Here we see a slight negative correlation between artwork year and price, indicating a value premium put on older works vs. newer ones–makes sense.
10. Realized Price and Auction Year are Positively Correlated (Artist Markets Accrue in Value)
How does price correlate with auction year? Because we’re using constant 2022 dollars, any changes we see should be a function not of inflation but of value increasing over time.
As expected, here we can see a slight positive correlation between auction year and realized price, suggesting, again, that artist values are increasing over time in aggregate.
11. Realized Price Varies by Auction House
Do different auction houses correlate with different price ranges? To look into this, I’ll reduce the cardinality of the auction_house_name
feature so that we’re looking at the main players and a catch-all category for everyone else.
There are clear differences here, it seems, so the auction house seems like it will be a valuable predictor of price. But I’ll want to reduce the cardinality, as I have above, for each individual artist market, since not all artists will have this same proportion of auction house representation.
12. Realized Price Varies by Auction Location
We have some data for auction location in this dataset. Let’s see if that has any bearing on price.
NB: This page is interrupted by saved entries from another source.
Relaxed structures from a DFT study of Zn on Al's site in Al2O3 (R-3c)

They can include metastable forms and reference structures, such as a clean host or a free molecule. Learned potentials proposed many of the starting structures, and made any amorphous part.

A periodic cell (Al75O114Zn, charge -1), relaxed in DD-r2SCAN (32.2% exact exchange):
190
Lattice="4.7188 10.8976 -4.2966 7.0782 -9.5354 -4.2966 -11.797 -1.3622 -4.2966" pbc="T T T"
O -0.727 -1.474 -11.81
O 1.635 0.111 -11.818
O -0.913 1.364 -11.819
Al -0.001 0 -10.979
Al 0.003 -2.724 -10.502
Al -2.358 1.363 -10.504
Al 2.359 1.362 -10.508
O -1.637 -5.335 -9.664
O -3.806 -4.078 -9.659
O 0.912 -4.09 -9.666
O -1.634 -2.833 -9.666
O 3.078 -2.836 -9.673
O -3.988 -1.251 -9.671
O 0.723 -1.253 -9.671
O 5.442 -1.25 -9.672
O -1.445 -0.002 -9.672
O 3.274 -0.001 -9.677
O -3.989 1.254 -9.667
O 0.721 1.251 -9.677
O 5.442 1.253 -9.671
O -1.636 2.839 -9.673
O 3.082 2.835 -9.677
O -3.805 4.086 -9.668
O 0.912 4.086 -9.671
O -1.639 5.341 -9.666
Al -0.001 -5.452 -8.831
Al -4.724 -5.44 -8.824
Al -2.356 -1.36 -8.828
Al 2.359 -1.358 -8.831
Al 7.073 -1.36 -8.828
Al -4.718 2.722 -8.83
Al 0.003 2.722 -8.831
Al 4.714 2.723 -8.831
Al -2.362 6.813 -8.831
Al -4.716 -8.167 -8.358
Al -2.357 -4.088 -8.355
Al 2.357 -4.086 -8.357
Al -4.722 -0.009 -8.353
Al 0.008 0.004 -8.351
Al 4.71 0.005 -8.351
Al 9.437 0.003 -8.355
Al -2.358 4.087 -8.357
Al 2.359 4.077 -8.351
Al -4.727 8.172 -8.358
O -0.915 -9.537 -7.522
O -3.081 -8.283 -7.522
O -5.446 -6.701 -7.512
O -0.722 -6.703 -7.523
O 1.446 -5.45 -7.521
O -3.272 -5.445 -7.514
O -5.443 -4.201 -7.516
O -0.72 -4.199 -7.52
O 3.989 -4.196 -7.519
O -3.071 -2.618 -7.516
O 1.634 -2.621 -7.523
O 6.355 -2.612 -7.519
O -5.592 -1.39 -7.522
O -0.911 -1.361 -7.52
O 3.811 -1.383 -7.548
O 8.521 -1.351 -7.516
O -3.081 -0.112 -7.519
O 1.641 -0.116 -7.533
O 6.352 -0.108 -7.52
O -5.423 1.479 -7.515
O -0.744 1.477 -7.548
O 3.997 1.48 -7.533
O 8.714 1.476 -7.52
O -3.27 2.729 -7.519
O 1.438 2.722 -7.533
O 6.17 2.725 -7.523
O -5.442 3.977 -7.52
O -0.728 3.981 -7.523
O 4.01 3.992 -7.548
O 8.715 3.978 -7.521
O -7.797 5.56 -7.516
O -3.085 5.559 -7.521
O 1.635 5.556 -7.52
O -5.632 6.808 -7.512
O -0.917 6.809 -7.52
O -3.085 8.063 -7.523
Al -7.08 -6.81 -6.683
Al -2.36 -6.811 -6.682
Al 2.36 -6.811 -6.683
Al -4.707 -2.732 -6.682
Al 0.002 -2.725 -6.68
Al 4.718 -2.722 -6.685
Al 9.437 -2.71 -6.683
Al -7.063 1.368 -6.681
Al -2.357 1.361 -6.685
Al 7.077 1.364 -6.68
Al -4.72 5.447 -6.683
Al -0.002 5.447 -6.68
Al 4.716 5.447 -6.685
Al -2.36 9.535 -6.682
Al 2.359 1.362 -6.607
Al 2.357 -9.533 -6.205
Al -4.721 -5.452 -6.205
Al -0.001 -5.451 -6.207
Al 4.715 -5.443 -6.209
Al -7.057 -1.355 -6.212
Al -2.355 -1.362 -6.203
Al 2.363 -1.362 -6.216
Al 7.075 -1.358 -6.203
Al -9.455 2.739 -6.212
Al -4.712 2.724 -6.209
Al -0.002 2.721 -6.216
Al 4.716 2.727 -6.216
Al -2.362 6.812 -6.207
Al 2.357 6.806 -6.203
Al 7.074 6.805 -6.209
O 3.085 -8.063 -5.37
O 0.916 -6.814 -5.377
O 5.627 -6.807 -5.37
O -1.639 -5.56 -5.376
O 3.081 -5.56 -5.371
O -8.717 -3.983 -5.37
O -3.997 -3.981 -5.37
O 0.721 -3.984 -5.37
O 5.439 -3.974 -5.369
O -6.162 -2.726 -5.367
O -1.449 -2.733 -5.375
O 3.271 -2.733 -5.376
O -8.716 -1.474 -5.378
O -3.988 -1.477 -5.362
O 0.719 -1.486 -5.376
O 5.444 -1.475 -5.37
O -1.64 0.109 -5.37
O 3.129 0.067 -5.445
O 0.852 1.343 -5.445
O -8.523 1.362 -5.378
O -3.803 1.363 -5.369
O 5.646 1.366 -5.376
O -6.35 2.616 -5.37
O -1.644 2.62 -5.376
O 3.095 2.676 -5.445
O -3.996 4.197 -5.371
O 0.712 4.207 -5.376
O 5.449 4.199 -5.376
O -1.452 5.454 -5.37
O 3.273 5.452 -5.37
O 0.717 6.707 -5.375
O 5.44 6.698 -5.369
O 3.074 8.278 -5.362
O 0.91 9.537 -5.37
O 7.79 -5.543 -5.343
O -6.336 0.111 -5.343
Al 4.721 -8.173 -4.534
Al -2.36 -4.092 -4.532
Al 2.356 -4.087 -4.534
Al -9.438 0 -4.545
Al -4.709 -0.001 -4.527
Al 0.023 0.011 -4.541
Al 4.697 0.015 -4.541
Al -2.359 4.089 -4.534
Al 2.356 4.06 -4.541
Al 4.713 8.164 -4.527
Al 2.359 -6.813 -4.06
Al -4.722 -2.726 -4.058
Al -0.007 -2.718 -4.056
Al 4.715 -2.717 -4.062
Al -7.074 1.356 -4.061
Al -2.351 1.361 -4.062
Al 4.713 5.442 -4.062
Al 0.008 5.451 -4.056
Zn 2.359 1.362 -3.897
O 1.638 -5.345 -3.222
O -0.917 -4.088 -3.223
O 3.806 -4.087 -3.223
O 1.632 -2.855 -3.219
O -3.092 -2.843 -3.219
O -5.439 -1.255 -3.217
O -0.768 -1.274 -3.225
O 3.993 -1.256 -3.222
O 1.358 -0.12 -3.187
O -3.277 0.003 -3.219
O 4.143 1.237 -3.187
O -5.44 1.255 -3.216
O -0.725 1.256 -3.222
O -3.084 2.834 -3.223
O 1.575 2.97 -3.187
O -0.93 4.1 -3.219
O 3.809 4.086 -3.222
O 1.639 5.387 -3.225
Al -2.372 -1.369 -2.386
Al 2.356 -1.379 -2.384
Al -0.013 2.735 -2.384
Al -0.005 -0.022 -1.916
O -1.64 -0.113 -1.071
O 0.721 1.473 -1.081
O 0.905 -1.38 -1.046

A periodic cell (Al75O114Zn, net moment 1 μB), relaxed in r2SCAN:
190
Lattice="4.7594 10.9914 -4.332 7.1392 -9.6175 -4.332 -11.8986 -1.3739 -4.332" pbc="T T T"
O -0.733 -1.489 -11.908
O 1.649 0.112 -11.915
O -0.921 1.374 -11.916
Al -0.001 -0.001 -11.073
Al 0.002 -2.749 -10.586
Al -2.378 1.374 -10.588
Al 2.379 1.374 -10.592
O 3.302 0 -9.751
O 0.729 1.262 -9.753
O -1.65 2.861 -9.751
O 3.108 2.86 -9.755
O 0.921 4.123 -9.755
O -1.648 -5.383 -9.747
O -3.837 -4.121 -9.746
O 0.922 -4.122 -9.744
O -1.649 -2.861 -9.746
O 3.109 -2.855 -9.742
O -4.024 -1.263 -9.75
O 0.728 -1.263 -9.748
O 5.485 -1.263 -9.744
O -1.457 0 -9.749
O -4.025 1.264 -9.747
O 5.488 1.263 -9.75
O -3.836 4.121 -9.746
O -1.652 5.386 -9.746
Al -4.762 -5.492 -8.903
Al 0.003 -5.496 -8.904
Al -2.376 -1.374 -8.905
Al 2.376 -1.367 -8.911
Al 7.137 -1.374 -8.904
Al -4.757 2.747 -8.905
Al 0.002 2.749 -8.914
Al 4.757 2.749 -8.912
Al -2.382 6.87 -8.904
Al -4.758 -8.242 -8.419
Al -2.379 -4.122 -8.422
Al 2.379 -4.121 -8.422
Al -4.751 0.001 -8.421
Al 0.002 0.002 -8.422
Al 4.76 0.007 -8.423
Al 9.519 -0.001 -8.422
Al -2.38 4.124 -8.423
Al 2.381 4.123 -8.427
Al -4.767 8.24 -8.42
O -0.923 -9.619 -7.584
O -3.108 -8.355 -7.586
O -5.491 -6.758 -7.581
O -0.728 -6.761 -7.586
O -3.301 -5.495 -7.583
O 1.459 -5.496 -7.582
O -5.489 -4.235 -7.58
O -0.729 -4.236 -7.583
O 4.027 -4.229 -7.578
O -3.103 -2.639 -7.58
O 1.646 -2.638 -7.582
O 6.409 -2.637 -7.579
O -5.651 -1.387 -7.582
O -0.92 -1.374 -7.582
O 3.839 -1.37 -7.575
O 8.596 -1.375 -7.58
O -3.105 -0.112 -7.581
O 1.655 -0.113 -7.587
O 6.41 -0.112 -7.581
O -5.472 1.491 -7.578
O -0.74 1.489 -7.597
O 4.03 1.487 -7.591
O 8.791 1.485 -7.581
O 6.221 2.746 -7.584
O -3.297 2.752 -7.58
O 1.449 2.754 -7.6
O -5.488 4.011 -7.58
O -0.732 4.016 -7.584
O 4.041 4.022 -7.605
O 8.791 4.01 -7.581
O -7.868 5.602 -7.579
O -3.111 5.608 -7.579
O 1.65 5.606 -7.583
O -5.681 6.866 -7.573
O -0.925 6.87 -7.58
O -3.112 8.133 -7.583
Al -7.14 -6.87 -6.74
Al -2.38 -6.869 -6.743
Al 2.379 -6.869 -6.739
Al -4.75 -2.754 -6.737
Al -0.008 -2.753 -6.739
Al 4.762 -2.747 -6.734
Al 9.521 -2.743 -6.738
Al -7.119 1.386 -6.733
Al -2.38 1.373 -6.739
Al 2.373 1.394 -6.727
Al 7.142 1.373 -6.739
Al -4.76 5.494 -6.739
Al -0.001 5.499 -6.741
Al 4.759 5.496 -6.744
Al -2.381 9.617 -6.741
Al 2.378 -9.616 -6.254
Al -4.762 -5.497 -6.257
Al 0 -5.498 -6.256
Al 4.752 -5.49 -6.255
Al -2.379 -1.373 -6.255
Al 2.36 -1.394 -6.269
Al 7.14 -1.373 -6.255
Al -4.751 2.75 -6.256
Al -0.012 2.76 -6.271
Al 4.77 2.752 -6.271
Al -2.382 6.87 -6.255
Al 2.379 6.87 -6.257
Al 7.137 6.863 -6.255
Al -7.127 -1.37 -6.244
Al -9.515 2.757 -6.247
O 3.149 0.092 -5.459
O 0.87 1.35 -5.49
O 3.114 2.694 -5.498
O 3.11 -8.132 -5.414
O 0.924 -6.871 -5.42
O 5.676 -6.867 -5.414
O -1.653 -5.606 -5.421
O 3.107 -5.606 -5.414
O 7.866 -5.603 -5.406
O -8.791 -4.014 -5.414
O -4.031 -4.013 -5.415
O 0.727 -4.014 -5.415
O 5.486 -4.008 -5.413
O -1.461 -2.752 -5.419
O -6.216 -2.749 -5.412
O 3.297 -2.749 -5.415
O -8.794 -1.485 -5.423
O -4.027 -1.488 -5.41
O 0.724 -1.492 -5.417
O 5.491 -1.484 -5.411
O -6.397 0.112 -5.393
O -1.655 0.111 -5.415
O -8.596 1.37 -5.425
O -3.836 1.376 -5.413
O 5.69 1.376 -5.419
O -6.406 2.638 -5.416
O -1.655 2.642 -5.418
O -4.03 4.236 -5.414
O 0.724 4.236 -5.419
O 5.495 4.235 -5.419
O -1.461 5.497 -5.414
O 3.304 5.502 -5.418
O 0.727 6.758 -5.415
O 5.489 6.755 -5.413
O 3.103 8.351 -5.409
O 0.918 9.617 -5.414
Al 4.759 -8.246 -4.572
Al -2.381 -4.123 -4.574
Al 2.376 -4.124 -4.571
Al -9.52 -0.002 -4.58
Al -4.752 0 -4.567
Al 0 -0.002 -4.571
Al 4.782 0.008 -4.555
Al -2.381 4.123 -4.573
Al 2.388 4.117 -4.598
Al 4.754 8.235 -4.568
Al 2.381 -6.872 -4.091
Al -4.761 -2.748 -4.089
Al -0.005 -2.749 -4.087
Al 4.756 -2.745 -4.087
Al -7.135 1.369 -4.087
Al -2.379 1.374 -4.092
Al -0.002 5.494 -4.092
Al 4.761 5.491 -4.094
Zn 2.383 1.364 -4.015
O -0.925 -4.123 -3.25
O -0.763 -1.281 -3.252
O 4.029 -1.259 -3.25
O -0.732 1.263 -3.253
O 3.837 4.115 -3.256
O 1.651 5.391 -3.253
O 1.653 -5.389 -3.249
O 3.838 -4.122 -3.248
O -3.116 -2.865 -3.247
O 1.647 -2.875 -3.246
O -5.488 -1.265 -3.244
O 1.382 -0.103 -3.223
O -3.304 0.002 -3.246
O -5.487 1.264 -3.243
O 4.152 1.255 -3.222
O -3.11 2.861 -3.249
O 1.605 2.941 -3.239
O -0.93 4.126 -3.246
Al -2.392 -1.379 -2.406
Al 2.378 -1.392 -2.401
Al -0.03 2.744 -2.394
Al -0.005 -0.022 -1.921
O 0.915 -1.389 -1.06
O -1.654 -0.114 -1.081
O 0.728 1.485 -1.093

A periodic cell (Al75O114Zn, charge -1), relaxed in r2SCAN:
190
Lattice="4.7594 10.9914 -4.332 7.1392 -9.6175 -4.332 -11.8986 -1.3739 -4.332" pbc="T T T"
O -0.733 -1.486 -11.907
O 1.649 0.112 -11.916
O -0.921 1.376 -11.917
Al -0.001 0 -11.071
Al 0.003 -2.748 -10.586
Al -2.378 1.375 -10.588
Al 2.379 1.374 -10.592
O 3.104 -2.861 -9.753
O -4.023 -1.261 -9.751
O 0.73 -1.264 -9.751
O 5.488 -1.261 -9.752
O -1.457 -0.002 -9.752
O 3.302 -0.001 -9.757
O 0.728 1.262 -9.757
O 5.488 1.264 -9.751
O -1.651 2.863 -9.753
O 3.108 2.86 -9.757
O 0.92 4.121 -9.751
O -1.652 -5.381 -9.743
O -3.839 -4.113 -9.738
O 0.92 -4.125 -9.746
O -1.648 -2.857 -9.746
O -4.024 1.265 -9.747
O -3.838 4.121 -9.747
O -1.653 5.387 -9.746
Al -4.765 -5.487 -8.898
Al -0.001 -5.499 -8.906
Al -2.376 -1.371 -8.903
Al 2.38 -1.37 -8.905
Al 7.134 -1.372 -8.903
Al -4.758 2.745 -8.905
Al 0.003 2.745 -8.905
Al 4.755 2.746 -8.905
Al -2.382 6.871 -8.906
Al -4.757 -8.237 -8.425
Al -2.378 -4.123 -8.422
Al 2.378 -4.121 -8.424
Al -4.763 -0.009 -8.419
Al 0.009 0.004 -8.417
Al 4.75 0.005 -8.417
Al 9.518 0.003 -8.422
Al -2.379 4.122 -8.424
Al 2.379 4.111 -8.417
Al -4.768 8.243 -8.425
O -0.923 -9.619 -7.584
O -3.108 -8.355 -7.584
O -5.493 -6.758 -7.574
O -0.728 -6.761 -7.585
O -3.301 -5.492 -7.575
O 1.459 -5.498 -7.583
O -5.49 -4.238 -7.578
O -0.727 -4.235 -7.582
O 4.024 -4.232 -7.581
O -3.098 -2.64 -7.577
O 1.648 -2.643 -7.585
O 6.41 -2.634 -7.581
O -5.641 -1.401 -7.583
O -0.919 -1.373 -7.582
O 3.844 -1.395 -7.611
O 8.594 -1.362 -7.577
O -3.107 -0.113 -7.581
O 1.656 -0.117 -7.594
O 6.407 -0.109 -7.582
O -5.47 1.492 -7.577
O -0.751 1.49 -7.611
O 4.032 1.492 -7.594
O 8.789 1.488 -7.582
O 1.45 2.746 -7.594
O 6.224 2.749 -7.585
O -3.298 2.753 -7.581
O -5.489 4.012 -7.582
O -0.734 4.016 -7.585
O 4.045 4.026 -7.611
O 8.79 4.012 -7.583
O -7.865 5.608 -7.578
O -3.111 5.607 -7.583
O 1.65 5.604 -7.582
O -5.68 6.866 -7.574
O -0.925 6.868 -7.582
O -3.112 8.132 -7.585
Al -7.141 -6.869 -6.74
Al -2.38 -6.87 -6.739
Al 2.381 -6.87 -6.74
Al -4.748 -2.755 -6.74
Al 0.002 -2.748 -6.736
Al 4.759 -2.745 -6.742
Al 9.518 -2.734 -6.74
Al -7.124 1.38 -6.738
Al -2.378 1.373 -6.742
Al 2.379 1.374 -6.659
Al 7.138 1.376 -6.736
Al -4.76 5.494 -6.74
Al -0.002 5.494 -6.736
Al 4.757 5.494 -6.742
Al -2.38 9.617 -6.739
Al 2.377 -9.615 -6.254
Al -4.761 -5.499 -6.254
Al -0.001 -5.498 -6.256
Al 4.755 -5.49 -6.258
Al -7.118 -1.367 -6.261
Al -2.375 -1.373 -6.252
Al 2.382 -1.374 -6.266
Al 7.135 -1.37 -6.252
Al -4.753 2.748 -6.258
Al -0.002 2.745 -6.266
Al -9.537 2.763 -6.261
Al 4.757 2.75 -6.266
Al -2.382 6.871 -6.256
Al 2.377 6.865 -6.252
Al 7.135 6.863 -6.258
O 3.155 0.067 -5.49
O 0.86 1.355 -5.49
O 3.123 2.699 -5.49
O 3.112 -8.132 -5.414
O 0.925 -6.873 -5.421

Here, too, we can see important trends, since certain locations correlate with higher or lower prices.
13. Dead Artists Fetch Higher Prices than Living Artists (but it’s complicated)
How does whether or not an artist is living at the time of auction affect its price? It feels rather obvious to me that prices will go up after an artist is no longer living–not only because there is no more work being created, but also because this implies that the artwork itself is older, which we’ve seen correlates positively with price.
No surprises here.
I am curious, though, if there are trends when we examine prices as a function of how many years before or after an artist’s death the auction took place:
This is interesting, since it helps us see that median price does rise during an artist’s lifetime. For some unexpected reason, there is a precipitous drop in realized price immediately following an artist’s death–my suspicion is that collectors aren’t selling so much and, if they are, not major works. And within about 25 years, median prices have recovered and continue to rise.
Here’s another way of considering this:
What’s interesting to note here is that prices generally seem to rise more quickly over the course of an artist’s lifetime than they do after his/her death.
14. Artist Age at Auction and Price Realized are Positively Correlated
No surprises here. As an artist ages, auction prices go up, which makes sense since the artist’s legacy is that much more secure in addition to the fact that his/her oeuvre is accruing value over time, independent of inflation, which we’ve already seen.
15. Realized Price and Artist Age at Artwork Completion are Mostly Uncorrelated
What about how an artist’s age at the time a given artwork was completed correlates with realized price?
I don’t see any meaningful correlation here really, but my intuition is that this may be correlated, negatively or positively, for different artists where the market favors, for instance, early career work or late career work, etc.
16. Realized Price and Artwork Age at Auction are Postively Correlated
And this, too, looks like what we’d expect: Older artworks fetch higher prices.